Chapter 17 – Woods Cross

Tracing my Mormon pioneer roots because my story began with those who came before.

Freeways cut through what was once Daniel’s homestead. Shopping centers have sprung up on land once filled with fruit trees in orchards surrounding his adobe home. A part of his west pasture became a community train station called Woods Cross.

The story of the Woods Cross Station was one my mother told many times. I imagine her father, Leslie, also shared it with her as a child.

My mother’s version described Daniel leaving to go on a mission for the church. Daniel took the train home at the end of his mission. He was unaware a railroad company had built a train station through his farm. Nearing his farm, the train conductor, whose job was to alert passengers to upcoming stops, called out, “Woods Cross,” to which my grandfather replied, “Yes, and he’s damn cross too!

My mom took joy in sharing this oral tale. I always giggled when she said “damn” since this word was sinful for Mormons. I would have liked this grandfather, I thought.

Through research, I was able to add more details to the story.

In 1869, Mormons had been in Utah for about twenty years. Salt Lake City was the hub for church and government activity. Brigham Young was still the church prophet, a role he would hold for nearly thirty years until his death. He had also served as Utah’s first governor.

The Union Pacific Railroad had built tracks in the Utah territory, but Young wanted to connect the forty miles between Ogden and Salt Lake City. The Union Pacific Railroad was not keen to take on his project, so Young looked at alternatives, including asking Daniel Wood to request he sells some of his acreages for a train station.

Brigham Young had a history of asking Daniel for things. He asked Daniel to stay behind and farm instead of emigrating with the first wave of saints. He asked him to take Peninah as a second wife, help rescue distressed saints, and adopt native orphans.

Daniel and Young had heated negotiations before agreeing to build a train station on the west pasture. A railroad company was formed, and community donations of money and labor were used to make the tracks.

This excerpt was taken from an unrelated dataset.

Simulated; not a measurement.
{"formula": "ScAlO3", "space_group": "Pnma", "property": "the elastic constants, and the bulk, shear and Young's moduli", "method": {"name": "small strains, starting from the crystal as relaxed in vdW-DF-cx", "program": "VASP 6.6.1", "run_in": "vdW-DF-cx", "as_run": ["VASP strained the relaxed crystal, in vdW-DF-cx."], "in_general": "The cell is strained slightly along each independent direction, its atoms are relaxed, and the elastic constants are read from the stresses, in the ground state's own method and magnetic order. The moduli are Hill's means for a dense polycrystal at 0 K. They say how a perfect crystal gives at first, and nothing of when it yields or breaks. Our DFT code, VASP or ABINIT gives the forces and stresses, and our own scripts fit the constants to them. Outside our DFT code they also relax the atoms, and they correct VASP's stress for its cutoff."}, "notes": ["VASP strained the relaxed crystal, in vdW-DF-cx."], "structure": {"cell": {"a": 5.233, "b": 7.219, "c": 4.93}, "sites": [["Sc", "4c", 0.0702, 0.25, 0.4779], ["Al", "4a", 0, 0, 0], ["O", "4c", 0.4546, 0.25, 0.6225], ["O", "8d", 0.194, 0.5624, 0.6903]], "relaxed_in": "vdW-DF-cx", "starting_structure": "a measured one from the Crystallography Open Database"}, "values": {"bulk_modulus_in_GPa": 219, "shear_modulus_in_GPa": 125, "Young's_modulus_in_GPa": 316}, "notes_on_the_results": {"notes": ["Elastic constants in GPa (atoms relaxed under strains of about 1%, x along a and y in the plane of a and b): C₁₁ = 443, C₁₂ = 152, C₁₃ = 137, C₂₂ = 313, C₂₃ = 132, C₃₃ = 388, C₄₄ = 120, C₅₅ = 117, C₆₆ = 158.", "A polycrystal, by Hill's mean: bulk modulus 219 GPa, shear modulus 125 GPa, Young's modulus 316 GPa, Poisson's ratio 0.26."]}, "run_times": {"this_calculation": ["The learned potential PET-OMat, finite-difference Hessian to precondition DFT's relaxation, 7 runs (20 atoms): 9 to 12 s each on 4 vCPUs (AMD EPYC), summing to 75 s.", "VASP, vdW-DF-cx relaxation in a fixed cell for the elastic constants, 7 runs (20 atoms, 96 k-points): from 1.9 min (2 steps) to 3.7 min (3 steps) on 32 vCPUs, summing to 21 min.", "Together these used 11 vCPU-hours."]}}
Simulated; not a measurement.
{"formula": "Zr4FeAu", "space_group": "P4/mcc", "property": "orbital make-up of the electronic states", "method": {"name": "r²SCAN, with Löwdin's projections of the states", "program": "our DFT code", "known_error": "In our tests on 61 crystals, our DFT code and VASP agreed within 0.05 eV on a centre and 1 point on a share nine times in ten, but another choice of orbitals often changes a share by 10 to 60% of itself, and typically moves a centre by 0.1 eV, or by 0.3 for an early metal's d and 0.7 for a metal's p."}, "notes": ["Our DFT code projects the states on free atoms' orbitals, made orthogonal by Löwdin's method, and our own script averages over energy, so counts and shares are approximate.", "A shell's centre is the mean energy of the middle 80% of its filled states, over all its element's atoms, and its marks are the means around their 10% and 90% points. Its count includes its share of the bonds, so a formally empty shell has one too.", "Energies are from the Fermi level, and states are counted down to −12 eV, or −17 for Zr 4d. A shell may have gaps between its marks, so its centre is a mean and needn't be a level. Weight in a distant band can pull a mark far out, and the centre too.", "Densities of states are of both spins, and are converged to about 5%, except beside narrow peaks and in dips. Those at the Fermi level are averaged over about 0.1 eV, so beside a steep edge they take in its tail.", "The rest of the states lies in shells that aren't named, such as most elements' outer s, or in no orbital, as between the atoms. Most metals' empty p shells aren't projected on, so their neighbours' counts and shares take in part of that weight.", "These states are calculated without spin–orbit coupling, which would split Au 5d.", "The remaining notes are on the crystal's structure and ground state.", "r²SCAN puts the magnetic metals Cr, Fe and Co too low in energy beside many of their compounds, so one that has been made can seem unstable, most of all where that element is among its competing phases.", "r²SCAN can give a metal moments that are too large, or that the real one lacks, and can choose the wrong order."], "structure": {"cell": {"a": 6.512, "c": 5.717}, "sites": [["Zr", "8m", 0.1526, 0.3148, 0], ["Fe", "2a", 0, 0, 0.25], ["Au", "2c", 0.5, 0.5, 0.25]], "relaxed_in": "r²SCAN", "starting_structure": "a calculated one from the Alexandria database"}, "values": {"filled_shells": {"Zr 4d": {"electrons_per_atom": 3.1, "centre_eV": -1.51, "lower_mark_eV": -4.1, "upper_mark_eV": -0.3}, "Fe 3d": {"electrons_per_atom": 6.9, "centre_eV": -1.93, "lower_mark_eV": -2.9, "upper_mark_eV": -0.7}, "Au 5d": {"electrons_per_atom": 9.5, "centre_eV": -5.57, "lower_mark_eV": -6.4, "upper_mark_eV": -4.2}}, "states_at_the_fermi_level_per_eV_per_atom": 0.65, "mean_states_per_eV_per_atom_in_ranges_from_the_fermi_level": {"−1.5 to 0 eV": 1.21, "−0.3 to 0 eV": 0.87, "0 to 0.3 eV": 0.96, "0 to 1.5 eV": 1.05}, "shares_at_the_fermi_level_percent": {"Zr 4d": 69, "Fe 3d": 11, "Au 5d": 2, "the rest": 18}, "states_at_the_fermi_level_per_eV_per_atom_of_its_element": {"Zr 4d": 0.68, "Fe 3d": 0.41, "Au 5d": 0.069}}, "ground_state": {"method": "r²SCAN", "program": "our DFT code", "energy_above_hull_meV_per_atom": 94, "magnetic_order": "antiferromagnetic"}, "notes_on_the_results": {"notes": ["Within 1.5 eV of the Fermi level the density of states, per eV and atom and averaged over about 0.1 eV, is highest (1.57) at −0.60 eV. Within 1.5 eV of the Fermi level it is lowest (0.61) at +1.45 eV."]}, "run_times": {"this_property": ["Our DFT code, r²SCAN single point with density of states (24 atoms, 96 k-points, 588-point k-mesh for the density of states, spin-polarised): 1.9 min on 16 vCPUs (AMD EPYC)."]}}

Daniel and Peninah’s son Daniel Cotton logged and hauled tons of timber from a nearby canyon to make railroad ties. He took pride that each one he hewed was free of defects. He was paid fifty cents for each one.

A few months after the project was underway, Daniel, almost seventy, and his teenage son Peter left to begin a six-month mission trip to Canada. Even though his parents had died, Daniel hoped to persuade other family members to join the church. Daniel also wanted to research and record family genealogy. Peter, who could read and write much better than Daniel, was to act as a scribe.

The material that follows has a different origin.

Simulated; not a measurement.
{"formula": "SrZr6O2F22", "space_group": "P6_3mc", "property": "refractive index and optical absorption", "method": {"name": "r²SCAN by independent particles, moved to HSE06's gap, without excitons, local fields, phonons or spin–orbit coupling", "program": "dft", "known_error": "In our tests on 54 crystals with direct gaps over 1.2 eV, it missed the refractive index measured below the gap by 3% on average, while Abbe numbers were about a quarter too high, and absorption near the edge was often only half the measured."}, "notes": ["The onsets share the error of HSE06's gap. In our tests on 19 crystals other than halides to which it gave over 6 eV, HSE06 missed the measured gap, mostly an edge of absorption, by 0.65 eV on average, and was usually too narrow.", "The remaining notes are on the crystal's structure and ground state.", "The gap of a halide in r²SCAN is typically 25 to 35% too narrow, by our tests."], "caution": "Some of these results are doubtful; see the notes after them.", "values": {"refractive_index_at_long_wavelengths": 1.67, "electronic_permittivity": 2.79, "refractive_index_at_589_nm": 1.68, "refractive_index_at_589_nm_by_polarisation": {"across c": 1.7, "along c": 1.65}, "birefringence_at_long_wavelengths": 0.045, "birefringence_at_589_nm": 0.049, "abbe_number": 64, "onset_of_direct_absorption_at_1_per_μm_eV": 6.78, "onset_above_band_gap_eV": 0.0, "onset_of_direct_absorption_at_10_per_μm_eV": 7.22, "direct_absorption_at_589_nm_per_μm": 0, "efficiency_of_an_ideal_solar_cell_0.5_μm_thick_by_direct_absorption_percent": 0.0}, "structure": {"cell": {"a": 7.51, "c": 15.03}, "sites": [["Sr", "2b", "1/3", "2/3", 0.0069], ["Zr", "6c", 0.1731, 0.8269, 0.3751], ["Zr", "6c", 0.1791, 0.8209, 0.652], ["O", "2b", "1/3", "2/3", 0.3535], ["O", "2b", "1/3", "2/3", 0.6772], ["F", "2a", 0, 0, 0.3074], ["F", "6c", 0.1135, 0.8865, 0.118], ["F", "6c", 0.1244, 0.8756, 0.9275], ["F", "6c", 0.1971, 0.8029, 0.5148], ["F", "6c", 0.4918, 0.5082, 0.1143], ["F", "6c", 0.493, 0.507, 0.9114], ["F", "12d", 0.0019, 0.331, 0.7635]], "relaxed_in": "r²SCAN", "starting_structure": "a guess, made by putting other elements into another crystal's structure, and relaxing or resizing it with learned potentials"}, "ground_state": {"method": "r²SCAN", "program": "dft", "energy_above_hull_meV_per_atom": 0, "magnetic_order": "none"}, "notes_on_the_results": {"notes": ["Every transition is moved up by 1.28 eV, which makes the least direct gap 6.78 eV, as in HSE06. That is also its band gap.", "The transition across r²SCAN's least direct gap, at H, is weak: its Kane energy 2|p|²/m is 0.13 eV, as a mean over polarisations (0.19 across c and 0.00 along c). Several states lie at each end, and the Kane energy is summed over those at one end. The first transition at that point whose mean Kane energy is 1 eV or more lies 0.45 eV higher.", "Some polarisation reaches 1 per μm at 6.78 eV, but from 6.92 to 7.09 eV none does, and only at 7.30 eV do they all. By axis, it is first reached at 6.78 eV across c and 7.30 eV along c. In between, the strongest absorption falls back to 0.00 per μm, at 7.01 eV.", "Up to 14 eV, the mean ε₂, smoothed by 0.1 eV, has peaks of 1.7 at 7.6 eV and 4.2 at 11.6 eV.", "A weaker band lies below the main absorption, and the onset at 1 per μm may be either's."]}, "run_times": {"this_property": ["HSE06 single point with band energies (62 atoms, 18 k-points, bands at 2 k-points): 78 s on 32 vCPUs (AMD EPYC).", "r²SCAN single point with independent-particle optics (62 atoms, 32 k-points, 484 bands, k·p interpolation between the k-points): 1.9 min on 16 vCPUs (AMD EPYC).", "r²SCAN single point with independent-particle optics (62 atoms, 32 k-points, 1 k-point for the optics, 178 empty bands): 54 s on 16 vCPUs (AMD EPYC).", "Together these used 87 vCPU-minutes."]}}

Daniel was comfortable leaving with the railroad project underway since there were clear stipulations of land use, and the project was progressing smoothly.

Unfortunately, while in Canada, Daniel received a letter informing him that the train station was being constructed further in his field than he had agreed. He was not happy about this.

Upon completion, as part of the celebration, free rides were given. Daniel was not in a celebratory mood when he returned a few months later, for he knew the station was not where he and Young had agreed it would be.

Daniel traveled by train at night and awoke to the conductor signaling the upcoming stop by calling “Woods Cross.” He stood up and said, “Cross? Yes, and damn cross too.” Daniel’s anger continued when he stepped off the train in the middle of his cornfield.

Outraged, Daniel invited the community to a meeting at his home. He wanted the station moved from the middle of his field to an area closer to the existing road. He asked for his neighbor’s support by signing a petition he later presented to Brigham Young and other railroad officials.

It doesn’t say how much convincing it took or whether Daniel needed to remind Young of all the ways he had helped the church in the past. Eventually, Daniel got his way, and the station was relocated.

I was thrilled my bloodline included a man willing to swear and stand against religion and a corporation because his moral compass told him it was the just and right thing to do.

Why didn’t he use this same fury to fight against slavery, especially when Utah voted to make owning human beings legal within its territory? He did not call his neighbors for meetings to discuss the horrific treatment of native tribes and the stealing of their land. Nor did he create petitions asking to eradicate the ban on blackness which the church wickedly perpetuated.

Once again, I feel pride and disappointment in him. I am attempting to do what he did not do. And whether real or imagined, I believe he regrets his inaction and is cheering me on.